Over the next few months, as we take inventory, clean house, and delve into our storage, we will be uploading thousands of additional items, gradually, on a near-daily basis. This will include the majority of the LPs, as well as many titles, in all formats, once thought long-gone. Many currently “sold out” items are likely to resurface.

Finally, once our general backstock is up (probably in the next two or three months) we’ll begin making our extensive stockpile of rarities available online for the first time: tons of random out-of-print titles, "deadstock," warehouse finds, secondhand collectibles, etc., accumulated over the past few decades.
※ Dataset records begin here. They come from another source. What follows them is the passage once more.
DFT's static cell, in P1, has a = 9.503, b = 9.749 and c = 14.055 Å, with α = 81.7°, β = 77.1° and γ = 89.6°. The thermal strain comes from the learned potential's phonons in twelve strained cells. To first order it is the elastic compliance times Σ E·γ/V, where E is a mode's energy with its zero-point part, γ its Grüneisen tensor and V the volume. At 300 K that gives 0.95%, 1.46% and 1.58% along a, b and c. The cell then has a = 9.593, b = 9.892 and c = 14.277 Å, with α = 81.3°, β = 77.1° and γ = 89.9°, which is 3.9% larger in volume. The fractional coordinates are left as DFT's.

### Thermal motion

An atom of mass m has U = Σ E·e·e*/(m·ω²), averaged over the mesh's wave vectors and summed over the branches, where E is a mode's energy with its zero-point part and e the atom's part of its eigenvector. These come from the learned potential's harmonic phonons, on a mesh of 8×8×6. A finite mesh misses a little of the longest waves' motion. At 300 K the distinct sites have the following, in Å², with B = 8π²U for the mean.

| Element and Wyckoff letter | x | y | z | Least U | Middle | Greatest | Mean U | B |
| --- | --- | --- | --- | --- | --- | --- | --- | --- |
| Cl a | 0.7205 | 0.6573 | 0.7413 | 0.0380 | 0.0441 | 0.0580 | 0.0467 | 3.69 |
| Cl a | 0.2392 | 0.7059 | 0.4529 | 0.0276 | 0.0404 | 0.0709 | 0.0463 | 3.66 |
| Cl a | 0.1387 | 0.7043 | 0.7267 | 0.0314 | 0.0412 | 0.0527 | 0.0418 | 3.30 |
| Cl a | 0.9793 | 0.1673 | 0.7740 | 0.0284 | 0.0448 | 0.0902 | 0.0545 | 4.30 |
| Cl a | 0.8345 | 0.5761 | 0.0435 | 0.0357 | 0.0460 | 0.0988 | 0.0602 | 4.75 |
| Cl a | 0.5188 | 0.7666 | 0.1792 | 0.0291 | 0.0462 | 0.0719 | 0.0491 | 3.87 |
| Cl a | 0.3956 | 0.6962 | 0.9439 | 0.0306 | 0.0425 | 0.0579 | 0.0437 | 3.45 |
| Cl a | 0.7052 | 0.9406 | 0.9296 | 0.0300 | 0.0334 | 0.0404 | 0.0346 | 2.73 |
| Cl a | 0.1895 | 0.3337 | 0.9098 | 0.0337 | 0.0413 | 0.0578 | 0.0443 | 3.49 |
| Cl a | 0.5818 | 0.2862 | 0.8272 | 0.0311 | 0.0347 | 0.0548 | 0.0402 | 3.17 |
| Cl a | 0.4417 | 0.2935 | 0.1451 | 0.0431 | 0.0556 | 0.0651 | 0.0546 | 4.31 |
| Cl a | 0.3310 | 0.0223 | 0.0313 | 0.0285 | 0.0394 | 0.0458 | 0.0379 | 2.99 |
| Cl a | 0.0781 | 0.3100 | 0.3724 | 0.0272 | 0.0417 | 0.0557 | 0.0415 | 3.28 |
| Cl a | 0.6934 | 0.3084 | 0.5246 | 0.0347 | 0.0395 | 0.0525 | 0.0423 | 3.34 |
| Cl a | 0.7777 | 0.3306 | 0.2527 | 0.0288 | 0.0329 | 0.0593 | 0.0404 | 3.19 |
| Cl a | 0.1313 | 0.6850 | 0.1793 | 0.0434 | 0.0536 | 0.0721 | 0.0564 | 4.45 |
| Cl a | 0.5135 | 0.0475 | 0.3454 | 0.0308 | 0.0393 | 0.0697 | 0.0466 | 3.68 |
| Cl a | 0.9386 | 0.0218 | 0.1509 | 0.0291 | 0.0471 | 0.0582 | 0.0448 | 3.54 |
| Cl a | 0.8480 | 0.9981 | 0.4309 | 0.0249 | 0.0357 | 0.0387 | 0.0331 | 2.61 |
| Cl a | 0.6940 | 0.6705 | 0.3999 | 0.0277 | 0.0433 | 0.0776 | 0.0495 | 3.91 |
| Cl a | 0.4972 | 0.8297 | 0.5850 | 0.0283 | 0.0308 | 0.0560 | 0.0384 | 3.03 |
| Cl a | 0.3439 | 0.0320 | 0.7757 | 0.0267 | 0.0367 | 0.0433 | 0.0356 | 2.81 |
| Cl a | 0.1731 | 0.0363 | 0.5554 | 0.0274 | 0.0312 | 0.1018 | 0.0534 | 4.22 |
| Cl a | 0.3038 | 0.3623 | 0.6155 | 0.0312 | 0.0447 | 0.0530 | 0.0429 | 3.39 |
| K a | 0.4163 | 0.5398 | 0.7493 | 0.0357 | 0.0373 | 0.0659 | 0.0463 | 3.65 |
| Zn a | 0.5002 | 0.8499 | 0.0218 | 0.0298 | 0.0320 | 0.0454 | 0.0357 | 2.82 |
| Zn a | 0.8419 | 0.2457 | 0.3922 | 0.0287 | 0.0311 | 0.0417 | 0.0338 | 2.67 |
| Zn a | 0.2015 | 0.1562 | 0.6815 | 0.0312 | 0.0336 | 0.0392 | 0.0347 | 2.74 |
| Zn a | 0.6334 | 0.8954 | 0.4232 | 0.0276 | 0.0324 | 0.0373 | 0.0324 | 2.56 |
| Zn a | 0.3672 | 0.1831 | 0.8883 | 0.0311 | 0.0361 | 0.0388 | 0.0353 | 2.79 |
| Zn a | 0.2542 | 0.8144 | 0.5797 | 0.0282 | 0.0328 | 0.0389 | 0.0333 | 2.63 |
| Cs a | 0.7289 | 0.0158 | 0.6839 | 0.0269 | 0.0372 | 0.0651 | 0.0431 | 3.40 |
| Cs a | 0.7834 | 0.2490 | 0.0037 | 0.0299 | 0.0355 | 0.0714 | 0.0456 | 3.60 |
| Cs a | 0.0536 | 0.8559 | 0.9458 | 0.0334 | 0.0394 | 0.0545 | 0.0425 | 3.35 |
| Cs a | 0.1992 | 0.9856 | 0.2877 | 0.0279 | 0.0384 | 0.0495 | 0.0386 | 3.05 |
| Cs a | 0.9648 | 0.4787 | 0.5957 | 0.0399 | 0.0449 | 0.0892 | 0.0580 | 4.58 |
| Cs a | 0.4401 | 0.4184 | 0.3650 | 0.0333 | 0.0371 | 0.0722 | 0.0476 | 3.75 |
| Au a | 0.7743 | 0.6122 | 0.8934 | 0.0295 | 0.0384 | 0.0620 | 0.0433 | 3.42 |
| Au a | 0.7342 | 0.8861 | 0.1740 | 0.0269 | 0.0408 | 0.0576 | 0.0418 | 3.30 |
| Au a | 0.4272 | 0.4923 | 0.0420 | 0.0315 | 0.0356 | 0.0584 | 0.0419 | 3.31 |
| Au a | 0.9076 | 0.6827 | 0.2818 | 0.0344 | 0.0440 | 0.0491 | 0.0425 | 3.35 |
| Tl a | 0.0905 | 0.3910 | 0.1393 | 0.0391 | 0.0451 | 0.0646 | 0.0496 | 3.92 |

| T (K) | Mean U of Cl | Mean U of K | Mean U of Zn | Mean U of Cs | Mean U of Au | Mean U of Tl |
| --- | --- | --- | --- | --- | --- | --- |
| 0 | 0.0048 | 0.0053 | 0.0032 | 0.0031 | 0.0024 | 0.0027 |
| 100 | 0.0159 | 0.0163 | 0.0119 | 0.0156 | 0.0143 | 0.0167 |
| 200 | 0.0303 | 0.0311 | 0.0230 | 0.0307 | 0.0283 | 0.0331 |
| 300 | 0.0449 | 0.0463 | 0.0342 | 0.0459 | 0.0424 | 0.0496 |
| 400 | 0.0597 | 0.0615 | 0.0455 | 0.0611 | 0.0564 | 0.0661 |
| 600 | 0.0893 | 0.0920 | 0.0681 | 0.0916 | 0.0846 | 0.0991 |
| 900 | 0.1338 | 0.1379 | 0.1021 | 0.1374 | 0.1269 | 0.1487 |

The harmonic mean square displacement along one direction in F1, averaged over directions and over each element's atoms. What remains at 0 K is zero-point motion.

### The strongest X-ray line, worked through

For 0 0 1, d = 13.7475 Å, so 2θ = 6.42° and sin θ/λ = 0.0364 per Å. Each element's sum is over its atoms in the calculated cell of 42, and holds their phases and thermal factors.

| Element | f (electrons) | Sum, real part | Imaginary part |
| --- | --- | --- | --- |
| Cl | 16.74 | −0.225 | −0.110 |
| K | 18.55 | −0.004 | −0.994 |
| Zn | 29.67 | −1.201 | −0.804 |
| Cs | 54.18 | −0.179 | −0.068 |
| Au | 78.41 | 2.001 | 1.503 |
| Tl | 80.33 | 0.638 | 0.764 |

Adding f times each sum gives |F| = 206.2 electrons. The line's strength is |F|² times the number of equivalent reflections, 2, times the Lorentz and polarisation factor (1 + cos²2θ)/(sin²θ·cos θ) = 634.0. Neutrons have the same form without the factor 1 + cos²2θ.

### Lines

From 2θ = 3.1° to 70°, 717 distinct reflections reach 1% of the strongest for X-rays or for neutrons. These are the 150 strongest. Reflections that overlap are listed apart.

| h k l | d (Å) | 2θ (°) | Equivalents | X-ray F (electrons) | X-ray strength (strongest = 100) | Neutron F (fm) | Neutron strength (strongest = 100) |
| --- | --- | --- | --- | --- | --- | --- | --- |
| 0 0 1 | 13.7475 | 6.42 | 2 | 206.2 | 100.0 | 13.8 | 15.0 |
| 0 1 0 | 9.7721 | 9.04 | 2 | 76.0 | 6.8 | 17.0 | 11.5 |
| 1 0 0 | 9.3458 | 9.46 | 2 | 105.5 | 12.0 | 14.5 | 7.6 |
| 1 0 1 | 8.6953 | 10.16 | 2 | 15.5 | 0.2 | 18.5 | 10.7 |
| 0 1 −1 | 7.4374 | 11.89 | 2 | 115.0 | 9.0 | 18.7 | 8.1 |
| 1 0 −1 | 7.0265 | 12.59 | 2 | 102.2 | 6.3 | 38.9 | 31.0 |
| 1 1 0 | 6.6428 | 13.32 | 2 | 125.3 | 8.5 | 25.0 | 11.4 |
| 1 −1 1 | 6.2904 | 14.07 | 2 | 165.3 | 13.2 | 29.9 | 14.7 |
| 1 0 2 | 6.2517 | 14.16 | 2 | 192.5 | 17.7 | 50.2 | 40.9 |
| 1 1 2 | 5.5755 | 15.88 | 2 | 195.4 | 14.4 | 19.9 | 5.1 |
| 1 1 −1 | 5.4407 | 16.28 | 2 | 79.0 | 2.2 | 28.3 | 9.9 |
| 1 −1 2 | 5.0033 | 17.71 | 2 | 224.8 | 15.3 | 21.3 | 4.7 |
| 0 2 0 | 4.8861 | 18.14 | 2 | 134.3 | 5.2 | 28.7 | 8.2 |
| 0 2 1 | 4.8480 | 18.29 | 2 | 177.0 | 8.9 | 36.4 | 13.0 |
| 2 0 1 | 4.7641 | 18.61 | 2 | 50.6 | 0.7 | 27.7 | 7.3 |
| −1 1 2 | 4.7276 | 18.75 | 2 | 316.7 | 26.9 | 15.5 | 2.3 |
| 2 0 0 | 4.6729 | 18.98 | 2 | 138.0 | 5.0 | 33.9 | 10.5 |
| 0 2 −1 | 4.3934 | 20.20 | 2 | 199.8 | 9.2 | 21.2 | 3.6 |
| 1 2 1 | 4.3868 | 20.23 | 2 | 231.5 | 12.3 | 17.5 | 2.5 |
| 1 1 3 | 4.3521 | 20.39 | 2 | 250.2 | 14.1 | 35.3 | 9.9 |
| 0 2 2 | 4.3117 | 20.58 | 2 | 159.7 | 5.6 | 44.5 | 15.4 |
| 2 −1 0 | 4.2723 | 20.77 | 2 | 253.0 | 13.9 | 16.3 | 2.0 |
| 2 1 0 | 4.1613 | 21.34 | 2 | 246.2 | 12.5 | 14.3 | 1.5 |
| 2 0 −1 | 4.1482 | 21.40 | 2 | 130.4 | 3.5 | 59.1 | 25.3 |
| 1 −2 1 | 4.1429 | 21.43 | 2 | 217.7 | 9.7 | 19.6 | 2.8 |
| 2 1 2 | 4.0747 | 21.79 | 2 | 330.7 | 21.5 | 0.9 | 0.0 |
| 1 −1 3 | 3.9162 | 22.69 | 2 | 297.7 | 16.0 | 16.7 | 1.8 |
| −1 2 2 | 3.7586 | 23.65 | 2 | 147.3 | 3.6 | 47.1 | 13.2 |
| 0 2 −2 | 3.7187 | 23.91 | 2 | 268.6 | 11.7 | 43.2 | 10.9 |
| −1 1 3 | 3.7165 | 23.92 | 2 | 278.3 | 12.5 | 21.5 | 2.7 |
| 1 −2 2 | 3.6454 | 24.40 | 2 | 227.0 | 8.0 | 53.9 | 16.3 |
| 0 2 3 | 3.6366 | 24.46 | 2 | 172.5 | 4.6 | 38.3 | 8.2 |
| 2 1 3 | 3.5958 | 24.74 | 2 | 46.5 | 0.3 | 47.9 | 12.6 |
| 1 2 3 | 3.5804 | 24.85 | 2 | 144.7 | 3.1 | 45.3 | 11.1 |
| 2 0 −2 | 3.5133 | 25.33 | 2 | 156.6 | 3.5 | 39.1 | 8.0 |
| 2 −2 0 | 3.4356 | 25.91 | 2 | 160.2 | 3.5 | 39.8 | 7.9 |
| −2 1 2 | 3.4224 | 26.01 | 2 | 213.0 | 6.2 | 73.9 | 27.1 |
| 0 1 4 | 3.4125 | 26.09 | 2 | 253.4 | 8.7 | 51.1 | 12.9 |
| 2 −2 1 | 3.3784 | 26.36 | 2 | 116.6 | 1.8 | 61.0 | 18.0 |
| 2 −1 3 | 3.3659 | 26.46 | 2 | 234.7 | 7.2 | 95.2 | 43.5 |
| 2 2 2 | 3.3616 | 26.49 | 2 | 234.0 | 7.2 | 63.3 | 19.2 |
| 2 2 0 | 3.3214 | 26.82 | 2 | 247.8 | 7.8 | 60.9 | 17.4 |
| 1 2 −2 | 3.2920 | 27.06 | 2 | 54.4 | 0.4 | 67.2 | 20.8 |
| −2 2 1 | 3.2896 | 27.08 | 2 | 194.1 | 4.7 | 60.6 | 16.9 |
| 0 3 0 | 3.2574 | 27.36 | 2 | 113.0 | 1.6 | 105.9 | 50.6 |
| −1 2 3 | 3.2254 | 27.63 | 2 | 232.7 | 6.5 | 91.2 | 36.8 |
| 2 1 −2 | 3.2009 | 27.85 | 2 | 185.5 | 4.0 | 41.2 | 7.4 |
| 1 −1 4 | 3.1459 | 28.35 | 2 | 279.7 | 8.9 | 114.0 | 54.7 |
| 2 −2 2 | 3.1452 | 28.35 | 2 | 307.7 | 10.7 | 47.5 | 9.5 |
| 0 3 2 | 3.1385 | 28.42 | 2 | 410.1 | 18.9 | 76.8 | 24.7 |
| 1 3 1 | 3.1197 | 28.59 | 2 | 203.3 | 4.6 | 68.0 | 19.2 |
| 1 −2 3 | 3.1185 | 28.60 | 2 | 226.2 | 5.7 | 78.4 | 25.4 |
| 3 0 0 | 3.1153 | 28.63 | 2 | 296.2 | 9.7 | 53.3 | 11.8 |
| 2 2 3 | 3.1115 | 28.67 | 2 | 152.1 | 2.6 | 92.5 | 35.3 |
| 0 2 −3 | 3.1099 | 28.68 | 2 | 43.5 | 0.2 | 79.4 | 26.0 |
| 1 −3 0 | 3.1088 | 28.69 | 2 | 399.6 | 17.6 | 92.8 | 35.5 |
| 0 1 −4 | 3.0950 | 28.82 | 2 | 160.8 | 2.8 | 55.8 | 12.7 |
| 2 1 4 | 3.0855 | 28.91 | 2 | 226.2 | 5.6 | 47.3 | 9.1 |
| −1 3 1 | 3.0812 | 28.96 | 2 | 353.9 | 13.5 | 25.7 | 2.7 |
| 0 3 −1 | 3.0645 | 29.12 | 2 | 262.1 | 7.3 | 63.3 | 16.1 |
| 1 2 4 | 3.0585 | 29.17 | 2 | 539.1 | 30.9 | 158.3 | 100.0 |
| 2 2 −1 | 3.0486 | 29.27 | 2 | 317.1 | 10.6 | 31.0 | 3.8 |
| 1 3 0 | 3.0441 | 29.32 | 2 | 160.2 | 2.7 | 58.0 | 13.3 |
| 0 2 4 | 3.0425 | 29.33 | 2 | 218.1 | 5.0 | 76.8 | 23.3 |
| 1 3 2 | 3.0406 | 29.35 | 2 | 272.3 | 7.8 | 62.8 | 15.5 |
| 3 1 1 | 3.0405 | 29.35 | 2 | 410.3 | 17.7 | 151.5 | 90.6 |
| 3 −1 1 | 3.0379 | 29.38 | 2 | 109.9 | 1.3 | 65.0 | 16.7 |
| −1 1 4 | 3.0065 | 29.69 | 2 | 209.0 | 4.5 | 71.8 | 19.9 |
| 3 1 2 | 2.9990 | 29.77 | 2 | 185.2 | 3.5 | 61.0 | 14.3 |
| 3 −1 0 | 2.9976 | 29.78 | 2 | 145.4 | 2.2 | 53.4 | 10.9 |
| 2 0 −3 | 2.9553 | 30.22 | 2 | 220.8 | 4.8 | 45.5 | 7.7 |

Frequent/returning customers will be getting early access to these items. Details to follow on how this will work (a priority mailing list? a 'frequent flyer'-like program?), but it will not be based on dollars spent. We want to reward those who consistently support us, especially in the discogs marketplace era (to those who show up trying to poach five copies of a one-off rarity, and nothing else, ever… ¯\_(ツ)_/¯ ).

So—we suggest you take some time to dig through the site—even we’ve been surprised by what’s been turning up, and there’s much more to come.